In a warehouse the size of three football fields, 3,000 robots move at 13 feet per second, sliding to avoid each other in a pleasant dance programmed by artificial intelligence. What do they hope to accomplish? The goal is to get your groceries in as little time as possible. The British online retailer Ocado runs the warehouse in southeast London, which is equipped with the most advanced automated equipment. The Ocado Smart Platform (OSP) was originally developed for the company’s usage, but it is now available to other supermarkets.

The bots, which look like washing machines on wheels, move like chess pieces over a grid. A stack of up to 21 containers is hidden beneath each tile. The containers hold some of Ocado’s 50,000 products, which are stored based on data that tells when they will be needed. When the warehouse receives an order, the bots wake up and run to the container they need, passing each other within five millimeters. Alex Harvey, Ocado Technology’s chief of advanced technologies, adds, “We basically play chicken with them: they go on a collision course only to divert at the last moment.” The bots aren’t independent; rather, they’re guided by a system that plans their routes for them, similar to air traffic control. Each bot includes a grasping mechanism that allows it to handle one container. For example, if a product is stored five containers down, four bots will remove the containers above it first, freeing up space for a “hero” bot who is completing an order.

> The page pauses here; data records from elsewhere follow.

Relaxed structures: TaWMoN3

In TaWMoN3, one W atom in 4 was replaced by V, Zr or Hf. All runs used one cell of 24 atoms, in which the atoms and the lattice relaxed.

V substituting for W in TaWMoN3 (P3m1), 1 in 4, relaxed in PBEsol (VASP):
{"group": "P3m1", "cell": {"a": 5.741, "c": 8.496}, "sites": [["Mo", "1c", "2/3", "1/3", 0.5056], ["Mo", "3d", 0.1701, 0.3402, 0.5017], ["N", "1a", 0, 0, 0.3358], ["N", "1a", 0, 0, 0.6727], ["N", "1a", 0, 0, 0.9944], ["N", "3d", 0.5004, 0.0008, 0.9943], ["N", "3d", 0.5006, 0.0011, 0.3335], ["N", "3d", 0.5021, 0.0042, 0.6713], ["Ta", "1c", "2/3", "1/3", 0.164], ["Ta", "3d", 0.1671, 0.3342, 0.167], ["V", "1c", "2/3", "1/3", 0.8321], ["W", "3d", 0.167, 0.3339, 0.8307]]}

Zr substituting for W in TaWMoN3 (P3m1), 1 in 4, relaxed in PBEsol (VASP):
{"group": "P3m1", "cell": {"a": 5.799, "c": 8.547}, "sites": [["Mo", "1c", "2/3", "1/3", 0.5007], ["Mo", "3d", 0.1617, 0.3234, 0.5005], ["N", "1a", 0, 0, 0.332], ["N", "1a", 0, 0, 0.6769], ["N", "1a", 0, 0, 0.9961], ["N", "3d", 0.0011, 0.5005, 0.3343], ["N", "3d", 0.0058, 0.5029, 0.0006], ["N", "3d", 0.01, 0.505, 0.6633], ["Ta", "1c", "2/3", "1/3", 0.1687], ["Ta", "3d", 0.1675, 0.3349, 0.1684], ["W", "3d", 0.1661, 0.3322, 0.8316], ["Zr", "1c", "2/3", "1/3", 0.8301]]}

Hf substituting for W in TaWMoN3 (P3m1), 1 in 4, relaxed in PBEsol (VASP):
{"group": "P3m1", "cell": {"a": 5.791, "c": 8.544}, "sites": [["Hf", "1c", "2/3", "1/3", 0.8305], ["Mo", "1c", "2/3", "1/3", 0.5008], ["Mo", "3d", 0.1616, 0.3232, 0.5006], ["N", "1a", 0, 0, 0.3317], ["N", "1a", 0, 0, 0.6762], ["N", "1a", 0, 0, 0.996], ["N", "3d", 0.0013, 0.5007, 0.3344], ["N", "3d", 0.0036, 0.5018, 0.9994], ["N", "3d", 0.007, 0.5035, 0.6649], ["Ta", "1c", "2/3", "1/3", 0.1688], ["Ta", "3d", 0.1674, 0.3349, 0.168], ["W", "3d", 0.166, 0.3319, 0.8315]]}

Relaxed surfaces of AlPd5Te2 (I4/mmm)

Miller indices refer to the conventional cell with roughly a = 4.0 Å, c = 18.0 Å. A slab's termination, or an adsorbate's site, needn't be the most stable one. Unless it was free, the lattice is the bulk crystal's, which may come from another functional.

A (001) slab (AlPd5Te2), relaxed in RPBE:
8
Lattice="3.9627 0 0 0 3.9627 0 0 0 21.8892" pbc="T T F"
Te 0 0 7.136
Pd 1.981 0 8.945
Pd 0 1.981 8.945
Al 0 0 10.945
Pd 1.981 1.981 10.945
Pd 1.981 0 12.945
Pd 0 1.981 12.945
Te 0 0 14.753

A (001) slab with H added as an adsorbate (Al2HPd10Te4), relaxed in RPBE with the first 10 atoms held:
17
Lattice="3.9627 3.9627 0 -3.9627 3.9627 0 0 0 21.8892" pbc="T T F"
Te 0 0 5.886
Te 0 3.963 5.886
Pd 0 1.981 7.695
Pd -1.981 3.963 7.695
Pd 1.981 3.963 7.695
Pd 0 5.944 7.695
Al 0 0 9.695
Pd -1.981 1.981 9.695
Pd 1.981 1.981 9.695
Al 0 3.963 9.695
H -1.981 1.981 11.496
Pd 0.008 1.981 11.741
Pd -1.981 3.971 11.741
Pd 1.981 3.955 11.741
Pd -0.008 5.944 11.741
Te 0 0 13.585
Te 0 3.963 13.585

A (001) slab with H added as an adsorbate (Al2HPd10Te4), relaxed in RPBE with the first 10 atoms held:
17
Lattice="3.9627 3.9627 0 -3.9627 3.9627 0 0 0 21.8892" pbc="T T F"
Te 0 0 5.886
Te 0 3.963 5.886
Pd 0 1.981 7.695
Pd -1.981 3.963 7.695
Pd 1.981 3.963 7.695
Pd 0 5.944 7.695
Al 0 0 9.695
Pd -1.981 1.981 9.695
Pd 1.981 1.981 9.695
Al 0 3.963 9.695
Pd 0 5.944 11.55
Pd 0 1.981 11.701
Pd -1.981 3.963 11.787
Pd 1.981 3.963 11.787
H 0 1.981 13.364
Te 0 4.182 13.584
Te 0 7.706 13.584

Relaxed structures: GaAlS3

One point defect at a time was put into GaAlS3: Ga vacancy; Al-on-Ga antisite. The perfect cell has 40 atoms. Its lattice was held, and the atoms relaxed.

A neutral Ga vacancy in GaAlS3 (R32), 40-atom cell, relaxed in r2SCAN:
{"group": "R3", "cell": {"a": 12.191, "c": 16.518}, "sites": [["Al", "3a", 0, 0, 0.1023], ["Al", "3a", 0, 0, 0.8971], ["Al", "9b", 0.0057, 0.505, 0.0995], ["Al", "9b", 0.0057, 0.5023, 0.903], ["Ga", "3a", 0, 0, 0.5806], ["Ga", "9b", 0.0031, 0.4995, 0.3984], ["Ga", "9b", 0.1624, 0.3356, 0.9388], ["S", "9b", 0.0016, 0.3438, 0.4985], ["S", "9b", 0.0026, 0.6545, 0.0026], ["S", "9b", 0.0119, 0.8327, 0.8329], ["S", "9b", 0.0182, 0.1822, 0.3333], ["S", "9b", 0.1497, 0.0017, 0.9998], ["S", "9b", 0.1676, 0.1603, 0.5018], ["S", "9b", 0.1687, 0.4863, 0.331], ["S", "9b", 0.1695, 0.6819, 0.8344]]}

A neutral Ga vacancy in GaAlS3 (R32), 40-atom cell, relaxed in PBEsol:
{"group": "R3", "cell": {"a": 12.155, "c": 16.434}, "sites": [["Al", "3a", 0, 0, 0.1025], ["Al", "3a", 0, 0, 0.8968], ["Al", "9b", 0.0053, 0.5047, 0.0994], ["Al", "9b", 0.0061, 0.5029, 0.9033], ["Ga", "3a", 0, 0, 0.5807], ["Ga", "9b", 0.0032, 0.4995, 0.3981], ["Ga", "9b", 0.162, 0.3362, 0.9391], ["S", "9b", 0.0013, 0.3444, 0.4989], ["S", "9b", 0.0025, 0.6541, 0.0023], ["S", "9b", 0.0126, 0.8323, 0.833], ["S", "9b", 0.0181, 0.1798, 0.3344], ["S", "9b", 0.1491, 0.0017, 0.9998], ["S", "9b", 0.1676, 0.1587, 0.5001], ["S", "9b", 0.1693, 0.486, 0.3309], ["S", "9b", 0.1695, 0.6828, 0.8345]]}

A neutral Al-on-Ga antisite in GaAlS3 (R32), 40-atom cell, relaxed in r2SCAN:
{"group": "R3", "cell": {"a": 12.191, "c": 16.518}, "sites": [["Al", "3a", 0, 0, 0.1003], ["Al", "3a", 0, 0, 0.4032], ["Al", "3a", 0, 0, 0.8987], ["Al", "9b", 0.0002, 0.4998, 0.8993], ["Al", "9b", 0.0005, 0.5002, 0.1002], ["Ga", "3a", 0, 0, 0.6032], ["Ga", "9b", 0.1665, 0.8329, 0.7321], ["Ga", "9b", 0.167, 0.3347, 0.9355], ["S", "9b", 0.0001, 0.15, 0.9997], ["S", "9b", 0.0117, 0.8328, 0.8331], ["S", "9b", 0.0121, 0.3335, 0.8333], ["S", "9b", 0.0167, 0.1803, 0.3338], ["S", "9b", 0.0174, 0.6836, 0.3327], ["S", "9b", 0.1538, 0.1536, 0.499], ["S", "9b", 0.1661, 0.4826, 0.333], ["S", "9b", 0.1665, 0.6784, 0.833]]}

A neutral Al-on-Ga antisite in GaAlS3 (R32), 40-atom cell, relaxed in PBEsol:
{"group": "R3", "cell": {"a": 12.155, "c": 16.434}, "sites": [["Al", "3a", 0, 0, 0.1005], ["Al", "3a", 0, 0, 0.403], ["Al", "3a", 0, 0, 0.8986], ["Al", "9b", 0.0003, 0.4998, 0.8993], ["Al", "9b", 0.0006, 0.5002, 0.1004], ["Ga", "3a", 0, 0, 0.6032], ["Ga", "9b", 0.1665, 0.8329, 0.7319], ["Ga", "9b", 0.167, 0.3347, 0.9355], ["S", "9b", 0.0002, 0.1494, 0.9997], ["S", "9b", 0.0125, 0.8328, 0.8332], ["S", "9b", 0.0128, 0.3335, 0.8333], ["S", "9b", 0.0173, 0.1808, 0.3337], ["S", "9b", 0.018, 0.6842, 0.3328], ["S", "9b", 0.1533, 0.153, 0.4991], ["S", "9b", 0.1661, 0.482, 0.3331], ["S", "9b", 0.1665, 0.6791, 0.833]]}

Relaxed crystal structures

Sr2Cu2Ga (P-3m1), relaxed in r2SCAN:
{"group": "P-3m1", "cell": {"a": 4.245, "c": 8.957}, "sites": [["Ga", "1a", 0, 0, 0], ["Cu", "2d", "1/3", "2/3", 0.9562], ["Sr", "2d", "1/3", "2/3", 0.2904]]}

Ba2Cu2Ga (P-3m1), relaxed in r2SCAN:
{"group": "P-3m1", "cell": {"a": 4.31, "c": 9.651}, "sites": [["Ga", "1a", 0, 0, 0], ["Cu", "2d", "1/3", "2/3", 0.961], ["Ba", "2d", "1/3", "2/3", 0.2818]]}

Pt2CuGa (I4/mmm), relaxed in r2SCAN:
{"group": "I4/mmm", "cell": {"a": 3.999, "c": 6.967}, "sites": [["Ga", "2a", 0, 0, 0], ["Cu", "2b", 0, 0, 0.5], ["Pt", "4d", 0, 0.5, 0.25]]}

Pt2CuGa (P4/mmm), relaxed in PBEsol:
{"group": "P4/mmm", "cell": {"a": 2.835, "c": 6.865}, "sites": [["Ga", "1a", 0, 0, 0], ["Cu", "1b", 0, 0, 0.5], ["Pt", "2h", 0.5, 0.5, 0.2469]]}

Pt2CuGa (P4/mmm), relaxed in r2SCAN:
{"group": "P4/mmm", "cell": {"a": 2.85, "c": 6.887}, "sites": [["Ga", "1a", 0, 0, 0], ["Cu", "1b", 0, 0, 0.5], ["Pt", "2h", 0.5, 0.5, 0.2455]]}

Pd2CuGa (I4/mmm), relaxed in PBEsol:
{"group": "I4/mmm", "cell": {"a": 3.986, "c": 6.785}, "sites": [["Ga", "2a", 0, 0, 0], ["Cu", "2b", 0, 0, 0.5], ["Pd", "4d", 0, 0.5, 0.25]]}

Pt2CuGa (Cmmm), relaxed in r2SCAN:
{"group": "Cmmm", "cell": {"a": 5.617, "b": 7.009, "c": 2.84}, "sites": [["Ga", "2a", 0, 0, 0], ["Cu", "2b", 0.5, 0, 0], ["Pt", "4f", 0.25, 0.25, 0.5]]}

Pd2CuGa (Cmcm), relaxed in r2SCAN:
{"group": "Cmcm", "cell": {"a": 6.766, "b": 5.705, "c": 5.672}, "sites": [["Ga", "4c", 0, 0.2366, 0.25], ["Cu", "4c", 0, 0.7671, 0.25], ["Pd", "8e", 0.2632, 0, 0]]}

Sr2Cu2Ga (R-3m), relaxed in r2SCAN:
{"group": "R-3m", "cell": {"a": 4.254, "c": 26.78}, "sites": [["Ga", "3a", 0, 0, 0], ["Cu", "6c", 0, 0, 0.3478], ["Sr", "6c", 0, 0, 0.237]]}

Sr2Cu2Ga (C2/c), relaxed in r2SCAN:
{"group": "C2/c", "cell": {"a": 10.15, "b": 5.979, "c": 8.129, "beta": 101.94}, "sites": [["Sr", "8f", 0.3435, 0.1133, 0.3426], ["Cu", "8f", 0.1073, 0.1083, 0.0001], ["Ga", "4e", 0, 0.1284, 0.25]]}

Relaxed structures: HfTiNbN3

Biaxial strain was applied to HfTiNbN3 in the (0001) plane. Positive strain is tensile. The atoms and the rest of the lattice relaxed, so that the only stress is the imposed one.

HfTiNbN3 (P3m1), relaxed in PBE (VASP):
{"group": "P3m1", "cell": {"a": 3.124, "c": 7.608}, "sites": [["Hf", "1c", "2/3", "1/3", 0.6698], ["N", "1a", 0, 0, 0.5005], ["N", "1b", "1/3", "2/3", 0.8411], ["N", "1c", "2/3", "1/3", 0.1555], ["Nb", "1b", "1/3", "2/3", 0.3252], ["Ti", "1a", 0, 0, 0.008]]}

HfTiNbN3 (P3m1), -0.8% biaxial strain in the (0001) plane, relaxed in PBE (VASP):
{"group": "P3m1", "cell": {"a": 3.099, "c": 7.665}, "sites": [["Hf", "1c", "2/3", "1/3", 0.6701], ["N", "1a", 0, 0, 0.5006], ["N", "1b", "1/3", "2/3", 0.8418], ["N", "1c", "2/3", "1/3", 0.1551], ["Nb", "1b", "1/3", "2/3", 0.3256], ["Ti", "1a", 0, 0, 0.0069]]}

HfTiNbN3 (P3m1), -1.6% biaxial strain in the (0001) plane, relaxed in PBE (VASP):
{"group": "P3m1", "cell": {"a": 3.074, "c": 7.728}, "sites": [["Hf", "1c", "2/3", "1/3", 0.6705], ["N", "1a", 0, 0, 0.5007], ["N", "1b", "1/3", "2/3", 0.8426], ["N", "1c", "2/3", "1/3", 0.1547], ["Nb", "1b", "1/3", "2/3", 0.3259], ["Ti", "1a", 0, 0, 0.0055]]}

HfTiNbN3 (P3m1), -2.4% biaxial strain in the (0001) plane, relaxed in PBE (VASP):
{"group": "P3m1", "cell": {"a": 3.049, "c": 7.791}, "sites": [["Hf", "1c", "2/3", "1/3", 0.6711], ["N", "1a", 0, 0, 0.5008], ["N", "1b", "1/3", "2/3", 0.8434], ["N", "1c", "2/3", "1/3", 0.1543], ["Nb", "1b", "1/3", "2/3", 0.3261], ["Ti", "1a", 0, 0, 0.0042]]}

HfTiNbN3 (P3m1), -2.4% biaxial strain in the (0001) plane, other dimensions held, relaxed in PBE (VASP) (doubtful):
{"group": "P3m1", "cell": {"a": 3.049, "c": 7.608}, "sites": [["Hf", "1c", "2/3", "1/3", 0.6706], ["N", "1a", 0, 0, 0.5], ["N", "1b", "1/3", "2/3", 0.8437], ["N", "1c", "2/3", "1/3", 0.1544], ["Nb", "1b", "1/3", "2/3", 0.3257], ["Ti", "1a", 0, 0, 0.0055]]}

Relaxed structures: P63/mcm Zr5Al3C(10-10) on Pa-3 CuS2(110)

1 cell of Zr5Al3C(10-10) on 1 of CuS2(110), with [0001] along [001]; the film is strained by +2.6% and −1.8% in the plane and −0.4% along its normal. The learned potential PET-MAD placed the film on the substrate, for up to three pairs of terminations. DFT then relaxed up to 6 Å on each side of the interface, with the rest of the substrate held and the rest of the film rigid, and the same atoms of each slab alone.

The interface (12 Al, 4 C, 12 Cu, 24 S and 20 Zr atoms), relaxed in r2SCAN+rVV10:
72
Lattice="5.7607 0 0 0 8.1468 0 0 0 40.32" pbc="T T F"
S 4.932 6.204 7.417
S 5.098 1.282 8.327
S 0.67 2.803 8.306
Cu 2.952 6.082 8.578
Cu 2.917 2.111 8.746
S 0.55 6.169 8.913
S 3.531 4.116 9.537
Cu 0.089 4.11 10.281
Cu 5.725 8.136 10.299
S 2.236 0.772 10.401
S 3.47 7.308 10.422
S 2.307 4.094 11.181
S 5.174 2.044 11.518
S 5.205 5.263 12.346
Cu 2.874 2.05 12.368
Cu 2.891 6.1 12.397
S 0.581 6.937 12.354
S 0.582 2.037 13.17
S 3.462 0 13.561
S 3.499 3.243 14.342
Cu 5.752 4.049 14.369
S 2.292 4.886 14.368
Cu 0.016 8.004 14.44
S 2.318 0.042 15.239
S 5.213 5.958 15.639
Cu 3.064 6.221 16.115
Cu 2.992 2.039 16.329
S 0.747 2.702 16.312
S 5.224 1.093 16.466
Cu 5.742 4.657 17.431
S 3.705 3.524 18.031
S 1.768 6.114 17.974
Cu 5.006 0.412 18.592
S 4.634 6.407 19.293
S 2.667 0.791 19.359
S 0.814 3.351 19.412
Al 1.083 7.294 19.838
Al 4.414 2.442 19.92
Zr 2.724 4.855 20.081
Zr 5.595 4.913 21.06
Zr 1.241 1.679 21.357
Zr 4.174 8.027 21.36
C 2.704 0.782 22.895
C 5.582 0.783 22.987
Zr 4.161 2.613 22.959
Al 1.548 4.074 22.992
Al 3.845 5.639 22.991
Zr 1.249 7.107 22.95
Zr 1.274 1.701 24.558
Zr 4.131 8.016 24.562
Zr 2.703 4.859 25.364
Zr 5.583 4.859 25.359
Al 4.143 2.422 25.847
Al 1.261 7.295 25.845
Al 1.258 3.218 27.247
Al 4.146 6.497 27.253
Zr 2.703 0.786 27.734
Zr 5.584 0.785 27.739
Zr 4.143 3.939 28.511
Zr 1.266 5.776 28.511
Al 1.274 0.015 30.117
Al 4.132 1.552 30.112
Zr 1.262 3.023 30.124
C 2.705 4.856 30.1
C 5.583 4.856 30.098
Zr 4.148 6.689 30.128
Zr 4.144 3.925 31.66
Zr 1.267 5.782 31.659
Zr 5.576 0.783 32.449
Zr 2.714 0.79 32.47
Al 1.256 3.228 33.007
Al 4.142 6.48 33.003

The slab of Pa-3 CuS2(110) alone (12 Cu and 24 S atoms), relaxed in r2SCAN+rVV10:
36
Lattice="5.7607 0 0 0 8.1468 0 0 0 25.6" pbc="T T F"
S 4.932 6.204 6.844
S 0.67 2.803 7.733
S 5.098 1.282 7.754
Cu 2.952 6.082 8.005
Cu 2.917 2.111 8.173
S 0.55 6.169 8.341
S 3.531 4.116 8.964
Cu 0.089 4.11 9.708
Cu 5.725 8.136 9.726
S 2.236 0.772 9.828
S 3.47 7.308 9.849
S 2.307 4.094 10.608
S 5.174 2.044 10.945
Cu 2.874 2.05 11.795
S 5.205 5.263 11.773
Cu 2.891 6.1 11.824
S 0.581 6.937 11.781
S 0.582 2.037 12.597
S 3.462 0 12.988
S 3.471 3.24 13.844
Cu 0.029 4.08 13.78
Cu 5.748 8.135 13.786
S 2.335 4.921 13.851
S 2.305 8.133 14.656
S 5.206 6.09 15.007
S 5.126 1.26 15.765
S 0.592 2.868 15.756
Cu 2.857 2.041 15.873
Cu 2.98 6.083 15.891
S 0.654 6.058 16.65
S 3.446 4.001 17.254
Cu 0.018 8.07 17.454
Cu 0.109 4.096 17.634
S 2.212 0.753 17.834
S 3.55 7.376 17.876
S 2.08 3.963 18.76

The strained slab of P63/mcm Zr5Al3C(10-10) alone (12 Al, 4 C and 20 Zr atoms), relaxed in r2SCAN+rVV10:
36
Lattice="5.7607 0 0 0 8.1468 0 0 0 26.88" pbc="T T F"
Al 4.062 2.42 6.957
Al 1.172 7.28 6.958
Zr 5.581 4.793 7.508
Zr 2.699 4.904 7.476
Zr 1.257 1.696 8.295
Zr 4.135 8.004 8.295
C 2.694 0.774 9.852
C 5.574 0.778 9.852
Zr 4.143 2.604 9.859
Al 1.282 4.071 9.86
Al 4.133 5.628 9.858
Zr 1.256 7.095 9.857
Zr 1.258 1.686 11.461
Zr 4.137 8.013 11.462
Zr 2.696 4.85 12.257
Zr 5.576 4.85 12.252
Al 4.136 2.413 12.74
Al 1.254 7.286 12.738
Al 1.252 3.209 14.14
Al 4.139 6.488 14.146
Zr 2.696 0.777 14.627
Zr 5.577 0.776 14.632
Zr 4.136 3.93 15.404
Zr 1.26 5.766 15.404
Al 1.267 0.006 17.01
Al 4.125 1.544 17.005
Zr 1.256 3.014 17.017
C 2.699 4.847 16.993
C 5.576 4.847 16.991
Zr 4.141 6.68 17.021
Zr 4.137 3.916 18.553
Zr 1.26 5.772 18.552
Zr 5.569 0.774 19.341
Zr 2.708 0.781 19.362
Al 1.25 3.219 19.9
Al 4.135 6.471 19.896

When the “hero” bot has a container in its hands, it transports it to a picking station, where a person selects it and adds it to an order (or another robot, depending on the technology used in each warehouse). The completed order is then transferred to a van for final delivery. “Labor costs are one of the key driving factors in the cost of groceries,” says Harvey, “and our goal is to try to automate these very repetitive, not particularly exciting human operations in the warehouse.